By Armani Davidson ’19
With application deadlines on the horizon, stress mounting, and college less than a year away, seniors are looking for guidance anywhere. I believe some answers for the overworked grade may be hiding in an unexpected source: here are ten reasons why the Class of 2019 should read The Cat in the Hat by Dr. Seuss in preparation for college.
- Above everything, the book is short. College is going to be full of lengthy books, but you can finish The Cat in the Hat in 10 minutes.
- The book opens with two children looking out of a window after their mother leaves; suddenly the Cat enters their house. On a metaphoric level, this is how college will be: your parents will leave and strangers will enter your life.
- The Cat asks the children to play a game with him and breaks their toys. The Cat has no remorse for his actions and ignores the children’s feelings. There will always be people that will put themselves before you and break things, whether they be physical or ideological, that you value.
- The children “did not know what to say” to the Cat because their mother was not home. When the Cat first enters the house, the Fish tells him to leave. The Fish serves as the children’s conscious; every time he speaks he references their mother’s absence. Without your parents giving you guidance or rules, you have to be able to trust your own intuition. When something does not feel right, you need to listen to your conscious, or else someone, like the Cat, will take advantage of you.
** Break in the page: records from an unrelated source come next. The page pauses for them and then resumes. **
First-principles data

Measurements on MgCl2 (P-3m1) find a = 3.641, c = 5.927 Å (diffraction). β-magnesium chloride was studied in PBE+D3(BJ), where its cell length a equals 3.614 Å and its length of lattice vector c equals 5.833 Å.
Within DFT-PBE, substitutional Pd on the Pt site (Pd_Pt) (4-fold site) in tetragonal LaPt₂Si₂ in P4/nmm (dopant: Pd, 12.5%) is found to have a cell length a of 4.321 Å, a length of lattice vector c of 9.895 Å, an average bond length at the dopant site (4 nearest neighbors) of 2.539 Å and a change in cell volume per atom of 0.033 %.
In experiments on CdSO4 (Pmn21), a = 6.558, b = 4.698, c = 4.719 Å (diffraction, on the paper's own axes) and the density is 4.691 g/cm³ (293 K). Within DFT-PBE, alpha-cadmium sulfate in Pmn2₁ is found to have a cell length a of 6.561 Å, a cell length b of 4.866 Å, a length of lattice vector c of 4.894 Å, a density ρ of 4.432 g cm⁻³, a ⟨dNN⟩ of 1.625 Å and a shortest interatomic distance of 1.485 Å.
trigonal ZrSSe in P3̄m1 was studied in PBE+D3(BJ), where its cell length a equals 3.688 Å, its length of lattice vector c equals 11.76 Å, its density ρ equals 4.850 g cm⁻³, its ⟨dNN⟩ equals 2.598 Å and its average layer-to-layer distance equals 5.878 Å.
In the lab, CdCr2S4 (Fd-3m) shows a = 10.247 Å (cubic spinel, 300 K, X-ray diffraction) and a density of 4.23 g/cm³ (spinel). Within DFT-PBE, spinel cadmium chromium sulfide in Fd3̄m is found to have a cell length a of 10.31 Å, a density ρ of 4.177 g cm⁻³, a ⟨dNN⟩ of 2.437 Å and a Cr–neighbour distance averaged over the 6 closest atoms of 2.424 Å.
Within PBE+D3(BJ), hexagonal AlBNAs in P6̄m2 is found to have a cell length a of 3.257 Å, a length of lattice vector c of 6.615 Å, a density ρ of 3.463 g cm⁻³, a ⟨dNN⟩ of 1.880 Å and an As–neighbour distance averaged over the 3 closest atoms of 1.880 Å.
rhombohedral MoCoNi₃Si₇ in R3m was studied in DFT (r2SCAN), where its cell length a equals 3.780 Å and its length of lattice vector c equals 38.46 Å.
Substitutional In on the Zn site (In_Zn) in monoclinic Mg₂Zn₂SiGeS₈ in C2/m (1/4 substitution) was studied in DFT (r2SCAN), where its cell length a equals 12.62 Å, its cell length b equals 7.298 Å, its length of lattice vector c equals 7.242 Å, its average bond length at the dopant site (6 nearest neighbors) equals 2.586 Å and its change in cell volume per atom equals 2.267 %.
Within DFT-PBE, substitutional Te on the Br site (Te_Br) in cubic Li₄Br₃Cl in Pm3̄m (1/12 substitution) is found to have a cell length a of 5.500 Å, an average bond length at the dopant site (6 nearest neighbors) of 2.893 Å and a change in cell volume per atom of 4.109 %.
Within DFT-PBEsol, Sc substituting for Zr in HfZrC2 in P4/mmm (1 in 8) is found to have a cell length a of 3.277 Å, a length of lattice vector c of 4.635 Å, an average bond length at the dopant site (6 nearest neighbors) of 2.324 Å and a change in cell volume per atom of -0.248 %.
Within DFT-PBEsol, substitutional N on the O site (N_O) (next to 2 W) in orthorhombic RuWO₅ in Amm2 (doped with 10% nitrogen, biaxially strained by +0.75% in the ordered crystal's own (100) plane) is found to have a cell length a of 3.703 Å, a cell length b of 3.933 Å, a length of lattice vector c of 12.37 Å, an average bond length at the dopant site (2 nearest neighbors) of 1.845 Å and a change in cell volume per atom of -0.575 %.
Within DFT-PBE, monoclinic CdAl₇ in P2/m is found to have a cell length a of 4.964 Å, a cell length b of 2.907 Å, a length of lattice vector c of 9.895 Å and a β (conventional cell) of 102.1 °.
In the lab, SnS2 (α) shows a density of 4.5 g/cm³. Within DFT (r2SCAN), tetragonal tin disulfide in I4̄2d is found to have a cell length a of 5.901 Å, a length of lattice vector c of 9.932 Å, a density ρ of 3.512 g cm⁻³, a ⟨dNN⟩ of 2.410 Å and a shortest interatomic distance of 2.410 Å.
Within DFT-PBEsol, Pb5Se4Te in R-3m is found to have a cell length a of 4.363 Å, a length of lattice vector c of 53.41 Å, a density ρ of 8.370 g cm⁻³, a ⟨dNN⟩ of 3.069 Å and a shortest interatomic distance of 3.052 Å.
B substituting for C (next to 4 Hf, 1 Nb and 1 Ta) in HfTaNbC3 in I4mm (6.67% B) was studied in DFT-PBE, where its cell length a equals 3.214 Å, its length of lattice vector c equals 13.60 Å, its average bond length at the dopant site (6 nearest neighbors) equals 2.291 Å and its change in cell volume per atom equals 0.603 %.
Within DFT-PBEsol, substitutional Ge on the As site (Ge_As) in tetragonal aluminum arsenide in I4̄m2 (1-in-27 doping, with -1% equibiaxial strain parallel to (001)) is found to have a cell length a of 3.974 Å, a length of lattice vector c of 5.772 Å, an average bond length at the dopant site (4 nearest neighbors) of 2.447 Å and a change in cell volume per atom of 0.382 %.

- The Cat distracts the children from the mess he created by bringing Thing 1 and Thing 2. Things 1 and 2 continue to destroy the house and ignore the children begging them to stop. Although distractions are fun at first, they can lead to destruction.
- The Fish continues to tell the Cat to leave, as the children say nothing, but the Cat ignores him because he “likes it here.” The Cat, selfishly, focuses on himself and puts his own feelings before the children’s. If someone thrives at your expense, then they’re not a true friend.
- The children speak for the first time after Thing 1 and Thing 2 use their mother’s dress as a kite. The children finally yell at the Cat and tell him to leave, which successfully causes him to clean up his mess. You have to speak up for yourself to get what you want.
- The children eventually catch Thing 1 and Thing 2 in a net and forcibly remove them from their house when they see their mother approaching the house. The children take action because they are afraid of what their mother will say. Unlike this situation, you are alone at college. You can’t wait for your parents to come to clean up your mess; you have to know your own limits.
- In the end, the mother asks the children, “What did you do?” The reader is left with a question: what would you say if this was your mother? When you come home from college, will you tell your parents everything you did?